What you should do
Within the entries below, the lines from the one with "Au6Pd [R-3m], (10-17)" through the one with "paraelectric LiTaO3, under" are to be set down exactly, both ends kept.

(Exercise material begins)

GGA-PBEsol gives ordered Hf0.5Zr0.5O2 (001) [P21/c] (10.7 Å thick film) an EA of 3.0 eV.
GGA-PBEsol gives BaBiSr (100) [I4/mmm] (7.6 Å thick film) an avg. NN distance rNN of 3.455 Å, a vertical distance between the film's topmost and bottommost nuclei of 6.786 Å and a closest atom–atom distance of 3.255 Å.
LDA gives the (100) surface of θ-Al2Cu [I4/mcm] (12.0 Å film) an average DOS within approximately ±0.2 eV of the Fermi level of 0.378 states/eV per atom.
In experiments on Al2O3 (C2/m), the volume is 9.37 Å³/atom (diffraction). SevenNet-0 (machine-learned potential) gives theta-Al2O3 an average volume per atom of 10 Å3/atom.
PET-OMAD-S+D3(BJ) (machine-learned potential) gives ordered AlAs0.25Sb0.75 [P-43m] an average volume per atom of 27 Å3/atom.
PET-OMAD-S+D3(BJ) (machine-learned potential) predicts that Bi2S3Sb2Se3 [Cm] has an average volume per atom of 24 Å3/atom.
revPBE predicts that FeB-type HfSi (001) [Pnma] (5.2 Å thick film) has an average DOS within approximately ±0.2 eV of the Fermi level of 0.903 states/eV per atom.
PW91 predicts that the (110) surface of rock-salt TiN [Fm-3m] (7.4 Å film) (remark: doubtful: it includes the strain energy of another functional's geometry) has a surface energy per unit area of 2.9 J m-2.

Simulation summary

r²SCAN run on Sc3PtGa3Ge2 (P-62m) finished: quadrupole coupling size (Ga) = 25.5 MHz, highest NQR line (Ga) = 12.9 MHz, field gradient Vzz (Ge) = -9.86 ×10²¹ V/m², field gradient's asymmetry (Ge) = 0.00, quadrupole coupling size (Ge) = 46.7 MHz, highest NQR line (Ge) = 7.79 MHz
r²SCAN run on Sc5MgIr4 (P4/mmm) finished: absorption of a small sphere in water (400 to 700 nm) = 22 μm²/μm³, absorption of a small sphere in water (700 to 1350 nm) = 4.6 μm²/μm³
r²SCAN run on Ta4LaO12 (Im-3m, No. 229) finished: elastic constant (C11) = 475 GPa, elastic constant (C12) = 85.6 GPa, elastic constant (C44) = 81.9 GPa
r2SCAN+U run on NiSr2O3F (I4mm, No. 107) finished: states at the Fermi level per eV per atom of its element (Sr 4d) = 0.020, states at the Fermi level per eV per atom of its element (Ni 3d) = 0.31, states at the Fermi level per eV per atom of its element (O 2p) = 0.41, states at the Fermi level per eV per atom of its element (F 2p) = 0.015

ZrIrSb [F-43m], (331) surface | r2SCAN meta-GGA (remark: may be polar) | surface formation energy 1.89 J m⁻²
CrMgO4 [I4_1/a], (1 0 3) face, treated as non-magnetic | r2SCAN meta-GGA (remark: perhaps lowered by a distortion) | surface formation energy 0.28 J m⁻²
Ba15CaF24O4 [Cm], (0 1 0) face | r2SCAN meta-GGA | surface formation energy 0.46 J m⁻²
CGa3N3Si [Pmn2_1], (1 2 0) face | r²SCAN+rVV10 | surface formation energy 2.24 J m⁻²
Ir17La27Mn [P1], (-1 1 1) face | r2SCAN meta-GGA | surface formation energy 0.77 J m⁻²
La9Ni5O19 [Pmma], (0 1 0) face | r2SCAN meta-GGA | surface formation energy 1.39 J m⁻²
CdCu2GeSe3Te [Cm], (1 0 -1) face | r²SCAN+rVV10 (remark: may be polar) | surface formation energy 0.56 J m⁻²
Au6Pd [R-3m], (10-17) face | DFT (PBEsol) | surface formation energy 1.16 J m⁻²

paraelectric LiTaO3, under uniaxial strain of -2.25% in the [1-100] direction, other dimensions fixed / PW91 / strain energy E_s 4.938 meV atom⁻¹ / σ (uniaxial, tension positive) -6.705 GPa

{"formula": "free-standing HfO2 slab (parent phase: polar orthorhombic Pca21, orientation: (011), cation layers: 10)", "case": "without surface passivation, polar axis along [001]", "xc": "r2SCAN+rVV10", "remark": "not checked against measurements; it may have no barrier to the lower form; only metastable", "mean bond length in cation plane 1 from the P+ surface [Å]": 2.068, "mean bond length in cation plane 2 from the P+ surface [Å]": 2.136, "mean bond length in cation plane 3 from the P+ surface [Å]": 2.103, "mean bond length in cation plane 4 from the P+ surface [Å]": 2.119, "mean bond length in cation plane 5 from the P+ surface [Å]": 2.115, "mean bond length in cation plane 6 from the P+ surface [Å]": 2.120}
{"formula": "T-phase (P42/nmc) ZrO2 (001) film with 6 layers of metal ions and vacuum on both sides", "case": "HF adsorbed on both surfaces at 2 per 26 Å² each, indexed to lattice parameters 3.6, 3.6 and 5.2 Å", "xc": "r2SCAN+rVV10", "remark": "not checked against measurements; it may have no barrier to the lower form; only metastable", "avg. bond length (cation layer no. 1 from the surface, top/bottom avg.) [Å]": 2.122, "avg. bond length (cation layer no. 2 from the surface, top/bottom avg.) [Å]": 2.162, "avg. bond length (cation layer no. 3 from the surface, top/bottom avg.) [Å]": 2.171}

Computed values

- VNb₂C₂ (P3m1): r2SCAN atomic volume 12.2 Å^3/atom
- Mn₃HF₅ (Pmn2₁): r2SCAN atomic volume 12.5 Å^3/atom
- Co₂CrMo₃B₄ (C2): r2SCAN atomic volume 9.8 Å^3/atom
- PCl₁₃ (I-4): r²SCAN+D4 atomic volume 30.2 Å^3/atom
- SrCoGe2O6 (R3): r²SCAN+U atomic volume 11.2 Å^3/atom
- Cr₂CsF₆ (F222): r²SCAN+U atomic volume 18.4 Å^3/atom
- Al₄GaCoZr (P4/mmm): r2SCAN atomic volume 15.8 Å^3/atom
- LiNa₂As (P6₃/mmc): r²SCAN+rVV10 atomic volume 21.2 Å^3/atom
- YCa₂N₂ (P-3m1): r2SCAN atomic volume 19.9 Å^3/atom
- CaNb2O4 (Pnnm): PBE atomic volume 12.8 Å^3/atom; vs lab value: CaNb2O4 (Pbcm): volume = 12.55 Å³/atom (diffraction)
- Ca2RuRhIn2 (P21/m), no spin: r2SCAN atomic volume 21.9 Å^3/atom
- ScPbCsSe₃ (Cmcm): r²SCAN+rVV10 atomic volume 34.6 Å^3/atom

{"formula": "NiCaF6", "sg": "#148", "xc": "r2SCAN+U", "volumetric mass density [g cm⁻³]": 3.46, "energy relative to competing phases [meV atom⁻¹]": -63}
{"formula": "alpha-titanium aluminum carbide 312", "experiment": "density = 4.2 g/cm³ (312 MAX phase)", "xc": "r2SCAN", "volumetric mass density [g cm⁻³]": 4.25, "energy relative to competing phases [meV atom⁻¹]": -15, "cohesive energy of the solid [eV per atom]": 6.36, "density of states at the Fermi level [per eV per atom]": 0.28}
{"formula": "sulfur hexachloride (SCl6)", "sg": "#160", "xc": "rev-vdW-DF2", "volumetric mass density [g cm⁻³]": 1.71, "energy relative to competing phases [meV atom⁻¹]": 63}
{"formula": "MnMo(BO3)2", "sg": "R-3", "xc": "r2SCAN+U", "volumetric mass density [g cm⁻³]": 4.47}
{"formula": "thorium pyrophosphate (ThP2O7)", "sg": "#148", "experiment": "ThP2O7 (α, cubic, Pa-3): density = 4.06 g/cm³ (powder)", "xc": "r2SCAN+rVV10", "volumetric mass density [g cm⁻³]": 3.58, "energy relative to competing phases [meV atom⁻¹]": 55, "cohesive energy of the solid [eV per atom]": 6.30}
{"formula": "Lu2NCl2", "sg": "#164", "xc": "r2SCAN+rVV10", "volumetric mass density [g cm⁻³]": 7.67, "energy relative to competing phases [meV atom⁻¹]": -29, "cohesive energy of the solid [eV per atom]": 5.61, "density of states at the Fermi level [per eV per atom]": 0.22}
{"formula": "TaPbCsO5", "sg": "#12", "xc": "r2SCAN", "volumetric mass density [g cm⁻³]": 7.19, "cohesive energy of the solid [eV per atom]": 5.30}
{"formula": "Lu2BaS4", "sg": "#63", "experiment": "Lu2BaS4 (CaFe2O4 type, Pnma): density = 5.99 g/cm³ (X-ray density)", "xc": "r2SCAN", "volumetric mass density [g cm⁻³]": 5.92, "energy relative to competing phases [meV atom⁻¹]": 34, "cohesive energy of the solid [eV per atom]": 5.61}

Q: What does LDA give for orthorhombic CrAs2 (space group #34)?
A: The max. atomic spin moment m_s is 2.090 μB.

Q: What does r2SCAN give for Ta_Cu in 2H delafossite AlCuO2 (25% Ta doping) (remark: doubtful: differences from other cells or methods may come from unequal k-meshes, smearings or other settings)?
A: The max. atomic spin moment m_s is 0.151 μB.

Simulation summary

formula & symmetry & case & functional & average volume per atom [Å³/atom] & experimental value \\
\hline
tetragonal copper hafnium antimonide (CuHf2Sb3) & P-4m2, no. 115 & - & OFR2 & 21.2 & volume = 22.03 Å³/atom (diffraction) \\
orthorhombic GeSi3 & Pmma, no. 51 & +1% uniaxial strain parallel to [100] & GFN1-xTB (tight binding) & 22.6 & - \\
Mg2ScPd2 & C2/m & - & LDA & 16.7 & - \\
tetragonal magnesium germanium nitride & I-42d, no. 122 & - & SG4 & 11.7 & - \\
orthorhombic Pd2CuZn intermetallic & Cmmm, no. 65 & - & MACE-MPA-0 (machine-learned potential) & 14.1 & - \\
A15 V3Au & Pm-3n, no. 223 & ε_biax = +1.2% in the (001) plane & OFR2 & 14.2 & unstrained V3Au (Pm-3m): volume = 15.57 Å³/atom (diffraction) \\
α-titanium & - & - & PET-MAD-S 1.6 (machine-learned potential) & 17.4 & volume = 17.64 Å³/atom (diffraction) \\
tetragonal MgInZr8Cu2 intermetallic & I4/mmm, no. 139 & - & MACE-MPA-0 (machine-learned potential) & 21.1 & - \\
trigonal calcium yttrium sulfide (Ca2YS3) & P-3m1, no. 164 & +1.5% uniaxial strain parallel to [0001] & r2SCAN+D3(BJ) & 22.0 & - \\
HgAlSBr & P3m1 & - & r2SCAN & 28.2 & - \\
rhombohedral rubidium thallium sulfide (RbTlS) & R3m, no. 160 & - & PBEsol & 32.9 & - \\
hexagonal yttrium nickel phosphide (YNiP) & P6_3/mmc, no. 194 & - & mBEEF & 16.8 & - \\
monoclinic CaPbHfZrO6 & Cm, no. 8 & - & r2SCAN & 13.5 & - \\
tetragonal beryllium cadmium oxide (BeCdO2) & I-42d, no. 122 & +1% uniaxial strain parallel to [100] & r2SCAN & 10.5 & - \\
orthorhombic PdAu3 intermetallic & Pmm2, no. 25 & - & r2SCAN & 16.9 & - \\
AlS & C2/m & - & rVV10 & 22.3 & - \\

(Exercise material ends)

Output for this task
Au6Pd [R-3m], (10-17) face | DFT (PBEsol) | surface formation energy 1.16 J m⁻²

paraelectric LiTaO3, under uniaxial strain of -2.25% in the [1-100] direction, other dimensions fixed / PW91 / strain energy E_s 4.938 meV atom⁻¹ / σ (uniaxial, tension positive) -6.705 GPa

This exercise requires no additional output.